— List of tasks —
1 – List the three conditions that the text on transmission lubricants names after the words "If your usage is much more severe, due to".
2 – According to the text on transmission lubricants, to what weight on the engine oil scale does Torco Racing Transmission fluid (RTF) roughly correspond?

It is worthwhile to provide a brief review of lubricants, based on my experience and on a discussion with a knowledgeable oil engineer who is very familiar with our Turbo Diesels and who has always given me good advice, whether or not his company makes a product that he would recommend for my application. It is refreshing to get advice to use a competitor’s product if that is what is best! He told me that the factory recommended lube, commonly marketed by Pennzoil, is good, but as with other non-synthethic products, will tend to wax at low temperatures and oxidize at high operating temperatures, compared to a good synthetic lube. He likes the Amsoil product for near-stock applications. The additive package is very good and the synthetic base stock behaves well. It is about like a 5-30 weight range using the engine oil scale. If your usage is much more severe, due to heavy towing beyond Dodge’s recommendations, high operating lube temperatures, and/or high horsepower usage, he prefers Torco Racing Transmission fluid (RTF), which is about like 10-40 weight on the engine oil scale. The additives in RTF might tend to attack brass synchronizers because of its GL-6 additives, but it will protect the gears better under heavy loads. Current equipment is not set up to test beyond GL-5, but Torco continues to treat their lubricants at the levels they used in the past to meet GL-6 requirements. The tradeoff could be that the synchronizers won’t work as well after reaching high mileage, but that is better for a transmission that will be rebuilt periodically anyway, compared to gear breakage from high horsepower and heavy towing. As he mentioned, if you have significantly exceeded factory usage, you have to make compromises. He also pointed out that the higher cost of the Torco RTF might discourage changing lube as often, and it is always better to change lube regularly, since wear metals and particulates end up in the oil with no filtration to remove them.

— Given entries —

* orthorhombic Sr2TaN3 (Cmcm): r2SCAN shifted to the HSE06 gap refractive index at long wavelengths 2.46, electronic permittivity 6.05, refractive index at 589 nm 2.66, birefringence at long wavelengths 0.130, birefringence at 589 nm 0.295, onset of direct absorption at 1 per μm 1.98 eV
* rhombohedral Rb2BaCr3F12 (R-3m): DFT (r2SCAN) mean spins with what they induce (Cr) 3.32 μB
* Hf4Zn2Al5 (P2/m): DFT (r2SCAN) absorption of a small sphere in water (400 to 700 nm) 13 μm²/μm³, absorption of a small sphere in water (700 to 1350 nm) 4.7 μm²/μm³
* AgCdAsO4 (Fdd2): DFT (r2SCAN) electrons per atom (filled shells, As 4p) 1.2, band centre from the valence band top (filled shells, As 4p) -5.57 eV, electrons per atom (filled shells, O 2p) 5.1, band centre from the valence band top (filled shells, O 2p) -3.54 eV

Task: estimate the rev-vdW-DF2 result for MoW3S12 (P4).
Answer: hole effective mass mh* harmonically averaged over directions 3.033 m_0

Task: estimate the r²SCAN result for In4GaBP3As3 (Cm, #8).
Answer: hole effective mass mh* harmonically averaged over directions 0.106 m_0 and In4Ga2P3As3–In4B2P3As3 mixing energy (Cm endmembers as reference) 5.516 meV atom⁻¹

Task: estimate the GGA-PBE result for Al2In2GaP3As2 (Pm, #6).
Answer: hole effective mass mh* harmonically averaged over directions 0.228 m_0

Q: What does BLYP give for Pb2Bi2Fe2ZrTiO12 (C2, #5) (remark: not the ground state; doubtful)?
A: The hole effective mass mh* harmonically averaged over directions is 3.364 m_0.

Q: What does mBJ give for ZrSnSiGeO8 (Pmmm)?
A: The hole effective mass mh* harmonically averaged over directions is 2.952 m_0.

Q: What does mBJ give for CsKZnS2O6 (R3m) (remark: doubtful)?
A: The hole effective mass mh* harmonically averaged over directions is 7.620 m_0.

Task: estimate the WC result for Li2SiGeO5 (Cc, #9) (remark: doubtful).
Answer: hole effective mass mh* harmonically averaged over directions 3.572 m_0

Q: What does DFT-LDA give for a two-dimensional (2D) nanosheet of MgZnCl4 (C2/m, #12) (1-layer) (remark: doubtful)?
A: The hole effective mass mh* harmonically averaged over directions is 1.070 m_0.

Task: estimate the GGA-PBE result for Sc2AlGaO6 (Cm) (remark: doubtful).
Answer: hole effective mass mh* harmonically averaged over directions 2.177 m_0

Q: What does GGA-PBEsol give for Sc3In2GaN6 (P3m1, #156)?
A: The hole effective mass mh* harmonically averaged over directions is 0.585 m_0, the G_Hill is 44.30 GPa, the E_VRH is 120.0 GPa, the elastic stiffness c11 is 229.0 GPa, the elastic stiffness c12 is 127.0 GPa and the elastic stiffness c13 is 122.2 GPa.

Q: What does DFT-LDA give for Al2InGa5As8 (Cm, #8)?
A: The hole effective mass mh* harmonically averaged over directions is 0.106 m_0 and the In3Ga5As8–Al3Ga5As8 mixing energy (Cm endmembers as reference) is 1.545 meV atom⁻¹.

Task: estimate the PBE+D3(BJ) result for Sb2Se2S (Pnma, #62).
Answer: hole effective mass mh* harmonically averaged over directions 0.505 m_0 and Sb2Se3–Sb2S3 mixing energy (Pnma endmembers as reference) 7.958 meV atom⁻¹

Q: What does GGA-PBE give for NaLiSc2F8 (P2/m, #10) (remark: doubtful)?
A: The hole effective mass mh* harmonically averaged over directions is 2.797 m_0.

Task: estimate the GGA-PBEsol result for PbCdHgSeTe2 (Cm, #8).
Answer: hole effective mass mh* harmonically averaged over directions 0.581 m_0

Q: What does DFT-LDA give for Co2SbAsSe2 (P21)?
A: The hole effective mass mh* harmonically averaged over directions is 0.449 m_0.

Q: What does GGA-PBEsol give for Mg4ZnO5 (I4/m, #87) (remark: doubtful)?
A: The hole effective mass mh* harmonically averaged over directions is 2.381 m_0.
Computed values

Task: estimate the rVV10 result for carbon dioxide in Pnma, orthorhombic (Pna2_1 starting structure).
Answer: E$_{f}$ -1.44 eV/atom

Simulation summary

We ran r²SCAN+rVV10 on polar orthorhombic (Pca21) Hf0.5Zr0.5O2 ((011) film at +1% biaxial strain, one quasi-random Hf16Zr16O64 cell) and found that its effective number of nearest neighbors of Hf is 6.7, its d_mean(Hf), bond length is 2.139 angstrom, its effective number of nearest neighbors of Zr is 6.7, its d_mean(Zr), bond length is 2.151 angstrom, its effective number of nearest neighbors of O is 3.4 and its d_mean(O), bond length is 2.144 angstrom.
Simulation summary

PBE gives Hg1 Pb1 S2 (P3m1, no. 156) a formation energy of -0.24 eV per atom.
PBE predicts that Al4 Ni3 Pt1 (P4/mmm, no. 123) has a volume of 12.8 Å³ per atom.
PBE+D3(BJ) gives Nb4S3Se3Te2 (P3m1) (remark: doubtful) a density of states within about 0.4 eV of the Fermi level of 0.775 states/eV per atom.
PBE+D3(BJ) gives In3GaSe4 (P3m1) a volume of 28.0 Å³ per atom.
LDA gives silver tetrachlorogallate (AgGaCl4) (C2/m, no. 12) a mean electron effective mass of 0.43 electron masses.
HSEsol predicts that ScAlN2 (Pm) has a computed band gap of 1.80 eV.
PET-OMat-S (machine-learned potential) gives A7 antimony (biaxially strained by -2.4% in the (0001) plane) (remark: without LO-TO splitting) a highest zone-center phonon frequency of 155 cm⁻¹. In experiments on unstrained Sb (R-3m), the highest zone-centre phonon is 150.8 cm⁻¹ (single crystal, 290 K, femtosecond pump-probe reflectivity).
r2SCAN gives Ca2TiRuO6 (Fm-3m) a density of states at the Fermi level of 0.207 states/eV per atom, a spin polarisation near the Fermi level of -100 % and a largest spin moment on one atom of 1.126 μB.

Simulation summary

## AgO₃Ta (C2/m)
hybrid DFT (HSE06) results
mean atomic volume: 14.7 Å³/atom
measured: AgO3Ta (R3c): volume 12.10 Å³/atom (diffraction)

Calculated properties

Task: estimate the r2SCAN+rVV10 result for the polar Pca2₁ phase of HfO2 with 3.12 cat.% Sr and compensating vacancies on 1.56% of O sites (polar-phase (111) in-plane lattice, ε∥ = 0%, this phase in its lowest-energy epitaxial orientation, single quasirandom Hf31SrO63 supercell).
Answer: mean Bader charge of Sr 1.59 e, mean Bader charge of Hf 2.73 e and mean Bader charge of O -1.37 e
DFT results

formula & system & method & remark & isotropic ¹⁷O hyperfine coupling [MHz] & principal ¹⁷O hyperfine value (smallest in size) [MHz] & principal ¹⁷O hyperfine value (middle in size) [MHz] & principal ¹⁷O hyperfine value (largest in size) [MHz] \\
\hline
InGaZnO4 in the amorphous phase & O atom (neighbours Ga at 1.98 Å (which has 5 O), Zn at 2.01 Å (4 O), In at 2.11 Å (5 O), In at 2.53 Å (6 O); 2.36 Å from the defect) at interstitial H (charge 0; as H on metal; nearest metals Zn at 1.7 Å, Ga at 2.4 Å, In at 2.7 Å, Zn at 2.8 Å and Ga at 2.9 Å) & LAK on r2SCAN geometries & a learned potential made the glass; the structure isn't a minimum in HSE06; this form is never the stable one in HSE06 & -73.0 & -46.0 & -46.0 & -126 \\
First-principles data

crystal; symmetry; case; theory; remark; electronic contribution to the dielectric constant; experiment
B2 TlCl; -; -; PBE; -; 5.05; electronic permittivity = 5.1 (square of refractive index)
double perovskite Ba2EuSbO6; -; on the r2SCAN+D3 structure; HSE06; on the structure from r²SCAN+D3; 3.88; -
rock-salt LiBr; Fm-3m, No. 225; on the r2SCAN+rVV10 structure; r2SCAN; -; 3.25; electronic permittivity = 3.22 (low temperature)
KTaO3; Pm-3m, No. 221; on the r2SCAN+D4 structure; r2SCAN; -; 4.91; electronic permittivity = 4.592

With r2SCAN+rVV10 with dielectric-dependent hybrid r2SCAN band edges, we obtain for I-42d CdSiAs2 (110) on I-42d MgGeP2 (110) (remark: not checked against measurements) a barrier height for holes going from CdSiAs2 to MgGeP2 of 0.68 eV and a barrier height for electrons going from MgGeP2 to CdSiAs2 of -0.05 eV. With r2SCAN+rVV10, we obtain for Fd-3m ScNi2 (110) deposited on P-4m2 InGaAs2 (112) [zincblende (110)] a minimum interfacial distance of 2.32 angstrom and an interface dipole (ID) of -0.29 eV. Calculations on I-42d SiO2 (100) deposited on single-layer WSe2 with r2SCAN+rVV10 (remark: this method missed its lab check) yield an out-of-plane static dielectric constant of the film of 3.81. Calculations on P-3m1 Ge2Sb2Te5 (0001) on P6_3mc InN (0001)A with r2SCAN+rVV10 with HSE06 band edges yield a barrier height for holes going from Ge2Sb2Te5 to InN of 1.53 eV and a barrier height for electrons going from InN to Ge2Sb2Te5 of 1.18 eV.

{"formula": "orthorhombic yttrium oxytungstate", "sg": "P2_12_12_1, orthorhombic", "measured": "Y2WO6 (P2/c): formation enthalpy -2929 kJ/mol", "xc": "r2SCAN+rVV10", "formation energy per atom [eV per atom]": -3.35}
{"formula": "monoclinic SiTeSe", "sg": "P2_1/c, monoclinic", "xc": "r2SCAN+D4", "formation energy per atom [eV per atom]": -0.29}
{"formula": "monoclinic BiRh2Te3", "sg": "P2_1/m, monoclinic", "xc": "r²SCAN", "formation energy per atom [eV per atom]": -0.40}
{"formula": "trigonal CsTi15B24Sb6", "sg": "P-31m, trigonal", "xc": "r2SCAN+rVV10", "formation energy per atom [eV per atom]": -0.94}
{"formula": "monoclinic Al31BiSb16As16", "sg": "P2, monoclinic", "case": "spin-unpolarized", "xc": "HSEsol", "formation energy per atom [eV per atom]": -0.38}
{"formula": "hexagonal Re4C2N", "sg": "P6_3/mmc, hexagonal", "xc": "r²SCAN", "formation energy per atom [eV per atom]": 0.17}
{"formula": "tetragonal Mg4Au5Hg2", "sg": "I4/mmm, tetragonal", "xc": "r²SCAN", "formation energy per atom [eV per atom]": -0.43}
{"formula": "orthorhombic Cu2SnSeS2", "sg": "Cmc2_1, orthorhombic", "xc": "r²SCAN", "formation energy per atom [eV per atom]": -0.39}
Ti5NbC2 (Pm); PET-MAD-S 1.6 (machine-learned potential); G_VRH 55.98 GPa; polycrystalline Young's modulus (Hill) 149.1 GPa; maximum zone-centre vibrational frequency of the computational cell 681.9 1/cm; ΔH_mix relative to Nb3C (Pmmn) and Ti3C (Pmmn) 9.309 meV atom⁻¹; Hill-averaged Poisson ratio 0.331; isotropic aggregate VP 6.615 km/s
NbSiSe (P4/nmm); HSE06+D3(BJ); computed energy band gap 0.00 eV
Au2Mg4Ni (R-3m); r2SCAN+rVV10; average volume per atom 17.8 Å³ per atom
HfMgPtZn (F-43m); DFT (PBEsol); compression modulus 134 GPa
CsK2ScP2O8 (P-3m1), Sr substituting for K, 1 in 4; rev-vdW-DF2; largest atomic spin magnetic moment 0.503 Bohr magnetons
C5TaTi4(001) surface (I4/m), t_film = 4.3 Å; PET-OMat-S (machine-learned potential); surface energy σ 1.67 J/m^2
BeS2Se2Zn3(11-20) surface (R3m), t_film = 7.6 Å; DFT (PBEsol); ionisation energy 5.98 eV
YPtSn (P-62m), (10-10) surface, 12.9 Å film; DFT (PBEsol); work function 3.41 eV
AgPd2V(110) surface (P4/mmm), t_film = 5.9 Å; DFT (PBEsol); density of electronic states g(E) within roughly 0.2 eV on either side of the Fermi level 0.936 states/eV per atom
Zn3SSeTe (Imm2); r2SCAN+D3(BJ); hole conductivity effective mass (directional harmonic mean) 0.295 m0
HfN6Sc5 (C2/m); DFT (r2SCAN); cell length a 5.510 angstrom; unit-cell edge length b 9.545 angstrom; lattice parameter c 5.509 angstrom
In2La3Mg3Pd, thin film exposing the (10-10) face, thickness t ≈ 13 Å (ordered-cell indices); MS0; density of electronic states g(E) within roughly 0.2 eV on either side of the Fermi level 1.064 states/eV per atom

— Responses in order —
1 –
- heavy towing beyond Dodge's recommendations
- high operating lube temperatures
- high horsepower usage

2 – About 10-40 weight.